Before Huey Long remade LSU into the campus you see today—before the Italian Renaissance colonnades, before Mike the Tiger, before the stadium that holds 100,000—there was this tower. Erected in 1923 and dedicated in 1926, the 175-foot campanile stands for Louisiana's 1,447 World War I dead, their names inscribed on bronze plaques inside the rotunda. It is the one structure on campus that exists independent of Long's ambitions, a memorial that predates the expansion that followed. The Westminster Chimes mark every quarter-hour until 10 p.m. At noon, the bells play the university's alma mater. The sound carries across the quad. On Valentine's Day, the chimes ring after 10 p.m.—the only night of the year—when campus tradition brings couples to the plaza. The tradition holds that to become an official LSU student, one must be kissed under the tower when the chimes ring at midnight.
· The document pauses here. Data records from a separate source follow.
O -3.062 -3.015 5.598
O 4.148 -1.136 5.596
O -1.083 4.168 5.599
O 0.68 -1.767 6.055
O -1.874 0.304 6.055
O 1.198 1.482 6.053
Ir -4.838 -2.759 6.655
Ir 4.814 -2.802 6.654
O -1.221 -6.873 7.252
O 6.571 2.387 7.251
O -5.345 4.504 7.251
O 1.856 -5.898 7.378
O -0.659 -3.801 7.359
O 3.628 1.339 7.358
O -6.042 1.351 7.382
O -2.967 2.48 7.359
O 4.186 4.566 7.381
O -4.197 -4.405 7.722
O 3.068 -2.549 7.746
O -3.745 -1.373 7.747
O 5.918 -1.424 7.724
O 0.682 3.941 7.747
O -1.719 5.847 7.723
O 1.005 -9.905 8.089
Y -3.374 -6.451 8.093
Y 7.28 0.311 8.092
O -9.082 4.089 8.086
O 8.08 5.829 8.087
Y -3.903 6.159 8.093
Y 2.488 -7.989 8.181
Y 0.847 -2.248 8.213
Y -2.375 0.401 8.212
Y -8.167 1.85 8.184
Y 1.531 1.867 8.212
Y 5.681 6.157 8.182
Ir 0 -5.541 8.337
Ir -4.802 2.781 8.337
Ir 4.806 2.779 8.337
Y -0.907 -8.673 8.432
Y 7.97 3.559 8.437
Y -7.06 5.13 8.433
Y -2.49 -3.15 8.541
Y 3.979 -0.573 8.541
Y -1.485 3.741 8.539
Y 3.328 -4.645 8.556
Y -5.691 -0.551 8.556
Y 2.365 5.215 8.559
O -3.074 -8.565 8.897
O 4.183 -6.737 8.925
O -7.93 -0.245 8.926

The plaza hosts the university's annual Christmas Tree Lighting Ceremony. Each spring, Student Government holds the formal installation for its new president and vice president here. Inside, the rotunda holds the names. The tower also houses a military museum. Visible from Highland Road, it remains the visual anchor of the campus—not the largest structure, not the loudest, but the first thing that was here to remember what was lost.
- ·175-foot campanile built in 1926 as a memorial to Louisiana's 1,447 World War I dead.
- ·All names are inscribed inside the tower.
- ·The visual anchor of the LSU campus, visible from Highland Road.
- ·Bells ring on the hour; audible across the quad.
- ·Predates Huey Long's expansion — the one structure on campus that exists independent of his ambitions.